If there were auction resolution transactions in the
timeboostAuctionResolutionTxQueue but no normal transactions came
through the txQueue, then the auction resolution tx would not be
processed because the main createBlock loop was waiting on the txQueue channel
and not the auction resolution queue. We had tried to use the same pattern
as we had used for the txRetryQueue but this is not correct as the
auction resolution queue, like the txQueue, can have items added to it
asynchronously, whereas the txRetryQueue is only added to from the
createBlock itself.

This commit makes the timeboostAuctionResolutionTxQueue also a channel
so that it can be waited on in the same select statement and handle
asynchronous events correctly.

This also fixes two issues related to shutdown.
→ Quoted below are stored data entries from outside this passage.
Calculated properties

| Formula | Space group | Functional | Mean atomic volume [Å^3/atom] |
|---|---|---|---|
| Zn<sub>4</sub>Cd<sub>6</sub>Sr | P-6m2 | r2SCAN meta-GGA | 21 |
| Sc10Sb3As5Se2 | Pm | PET-OMAD-S (machine-learned potential) | 21 |
| CuNiYLa | Amm2 | r2SCAN+rVV10 | 22 |
| InSiS<sub>3</sub> | P-31m | DFT-LDA | 21 |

First-principles data

When a sheet of VCrBr6 is calculated with DFT-HSE06 (remark: doubtful: it includes the strain energy of another functional's geometry), the mixing energy relative to isostructural CrBr$_3$ and VBr$_3$ sheets is 67.02 meV per atom.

DFT results

amorphous SiO2 with 4.1 OH per nm², reaction O-H* + SiH3(NSi2H6) → O-SiH2(NSi2H6)* + H2 (first ligand exchange), 1.45 nm² cell by r²SCAN+rVV10 (remark: one patch of a glass that a learned potential made) => lower bound on the transition state's imaginary frequency 806 cm-1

DFT results

tetragonal WRu2Ni3Al4 (P4mm) / DFT (PBEsol) / average DOS within approximately ±0.2 eV of the Fermi level 0.610 states/eV per atom
monoclinic Co2PdPt2 (C2/m), at the lattice parameters of Co2PdNi2 / optPBE-vdW / average DOS within approximately ±0.2 eV of the Fermi level 1.037 states/eV per atom / DOS spin polarization near EF -25.04 % / highest spin moment of any atom 1.609 μB
orthorhombic Ru2AgCu3 (Amm2), +3% uniaxial deformation along [001] / r2SCAN+SOC / average DOS within approximately ±0.2 eV of the Fermi level 1.042 states/eV per atom / ΔE vs. the undeformed cell 4.680 meV atom⁻¹ / σ (uniaxial, tension positive) 3.440 GPa
monoclinic Sr2MgAl3 (Cm) / optB88-vdW / average DOS within approximately ±0.2 eV of the Fermi level 0.486 states/eV per atom
hexagonal LiB (P6_3/mmc) / WC / average DOS within approximately ±0.2 eV of the Fermi level 0.159 states/eV per atom
tetragonal MgInSnSb (P4mm) / TM / average DOS within approximately ±0.2 eV of the Fermi level 0.395 states/eV per atom / mean Fermi velocity ⟨vF⟩ 9.613 10⁵ m/s
CoAu2Sn4 (C2/m) / BEEF-vdW / average DOS within approximately ±0.2 eV of the Fermi level 0.474 states/eV per atom
La3Cd4 (Immm), on the lattice of La3Ga4 / hybrid DFT (HSE06) / average DOS within approximately ±0.2 eV of the Fermi level 1.135 states/eV per atom
hexagonal Zr3Pd2PtIn3 (P-62m), at the lattice parameters of Ti3Pd2PtIn3 / DFT (PBEsol) (remark: doubtful) / average DOS within approximately ±0.2 eV of the Fermi level 0.643 states/eV per atom
rhombohedral V2Ru3Ir3 (R-3m), +5.4% [0001]/[11-20] shear strain / r2SCAN+SOC / average DOS within approximately ±0.2 eV of the Fermi level 0.753 states/eV per atom / ΔE vs. the undeformed cell 19.74 meV atom⁻¹ / stress in shear 8.689 GPa
ZrNi4Au4 (I4/mmm), on the lattice of ZrPd4Au4 / DFT-LDA / average DOS within approximately ±0.2 eV of the Fermi level 0.601 states/eV per atom
tetragonal RuNi2Cu2Al5 (P4mm) / DFT-LDA / average DOS within approximately ±0.2 eV of the Fermi level 0.281 states/eV per atom
trigonal MoRu (P-3m1) / DFT (PBEsol) / average DOS within approximately ±0.2 eV of the Fermi level 1.042 states/eV per atom
Pb2MgZnSe4 (Pmmm) / DFT (r2SCAN) / average DOS within approximately ±0.2 eV of the Fermi level 0.131 states/eV per atom
gamma-MoC (P-6m2), uniaxial [1-100] strain of +2%, laterally clamped / SCAN / average DOS within approximately ±0.2 eV of the Fermi level 0.202 states/eV per atom / mean Fermi velocity ⟨vF⟩ 5.706 10⁵ m/s / ΔE vs. the undeformed cell 8.879 meV atom⁻¹ / σ (uniaxial, tension positive) 12.36 GPa
tetragonal Ti4CoCu (P4/mmm), +1% (110) biaxial strain, out-of-plane dimension fixed / DFT (PBEsol) / average DOS within approximately ±0.2 eV of the Fermi level 0.658 states/eV per atom / DOS spin polarization near EF -0.58 % / highest spin moment of any atom 0.386 μB / ΔE vs. the undeformed cell 2.593 meV atom⁻¹ / avg. in-plane stress (+ = tension) 3.061 GPa
monoclinic CuAu6In2 (C2/m) / DFT (r2SCAN) / average DOS within approximately ±0.2 eV of the Fermi level 0.283 states/eV per atom
Hf3Zr3CoBi2 (P-62m) / DFT-LDA / average DOS within approximately ±0.2 eV of the Fermi level 0.793 states/eV per atom
hexagonal HfFeSb (P6_3mc) / optB88-vdW / average DOS within approximately ±0.2 eV of the Fermi level 0.685 states/eV per atom / DOS spin polarization near EF -85.75 % / highest spin moment of any atom 1.051 μB
cubic In2CaGe (Fm-3m), at the lattice parameters of Li2CaGe / DFT (r2SCAN) / average DOS within approximately ±0.2 eV of the Fermi level 0.377 states/eV per atom / mean Fermi velocity ⟨vF⟩ 10.07 10⁵ m/s / C11 113.2 GPa / C12 183.5 GPa / C44 55.27 GPa
rhombohedral Cu2AuSn4 (R-3m), P = 2.5 GPa / DFT (r2SCAN) / average DOS within approximately ±0.2 eV of the Fermi level 0.358 states/eV per atom
Sr2HfSnSe6 (P4mm) / hybrid DFT (HSE06) / average DOS within approximately ±0.2 eV of the Fermi level 0.268 states/eV per atom
orthorhombic W5V3 (Cmmm) / AM05 (remark: doubtful) / average DOS within approximately ±0.2 eV of the Fermi level 0.599 states/eV per atom
rhombohedral Ru2CoNi2Al3 (R3m), +3% uniaxial deformation along [1-100] / DFT (PBEsol) / average DOS within approximately ±0.2 eV of the Fermi level 0.779 states/eV per atom / DOS spin polarization near EF -45.65 % / highest spin moment of any atom 1.681 μB / ΔE vs. the undeformed cell 6.818 meV atom⁻¹ / σ (uniaxial, tension positive) 5.548 GPa
tetragonal SiSn (P-4m2) / AM05 / average DOS within approximately ±0.2 eV of the Fermi level 0.070 states/eV per atom
tetragonal CeMnNiGe2 (I-4m2) / DFT-LDA (remark: doubtful: the average over energy may be far from the value at the Fermi level itself, and can even change the other way) / average DOS within approximately ±0.2 eV of the Fermi level 1.894 states/eV per atom / DOS spin polarization near EF 19.27 %
V3Mo3Si2 (R32), +5.4% shear strain between [1-100] and [0001] / DFT-LDA / average DOS within approximately ±0.2 eV of the Fermi level 0.417 states/eV per atom
LuPt2Al (Fm-3m), on the lattice of ScPt2Al / HSE12s / average DOS within approximately ±0.2 eV of the Fermi level 0.328 states/eV per atom / mean Fermi velocity ⟨vF⟩ 9.754 10⁵ m/s
tetragonal Ca2MgPt4Ge3 (P-4m2), -3% (110) biaxial strain, out-of-plane dimension fixed / DFT (PBEsol) / average DOS within approximately ±0.2 eV of the Fermi level 0.544 states/eV per atom / ΔE vs. the undeformed cell 27.95 meV atom⁻¹ / avg. in-plane stress (+ = tension) -8.819 GPa
orthorhombic Ba3Ge4 (Immm) / DFT (r2SCAN) / average DOS within approximately ±0.2 eV of the Fermi level 0.489 states/eV per atom
tetragonal CoCuSn (I4mm), P = 8 GPa / PBEsol+SOC / average DOS within approximately ±0.2 eV of the Fermi level 0.594 states/eV per atom / highest spin moment of any atom 0.676 μB / maximum on-site orbital magnetic moment (absolute value) 0.071 μB
monoclinic H2V2O5 (C2/m), -2.4% equibiaxial strain in (001) / DFT (PBEsol) / average DOS within approximately ±0.2 eV of the Fermi level 0.321 states/eV per atom / DOS spin polarization near EF 66.00 % / highest spin moment of any atom 0.898 μB / ΔE vs. the undeformed cell 10.26 meV atom⁻¹ / avg. in-plane stress (+ = tension) -6.839 GPa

The first was a race condition
with shutting down and txRetryQueue handling, and the second was that
we were missing adding forwarding for outstanding auction resolution txs upon
shutdown.

Fixes NIT-2878
---
 execution/gethexec/sequencer.go | 78 +++++++++++++++++++++++++--------
 1 file changed, 59 insertions(+), 19 deletions(-)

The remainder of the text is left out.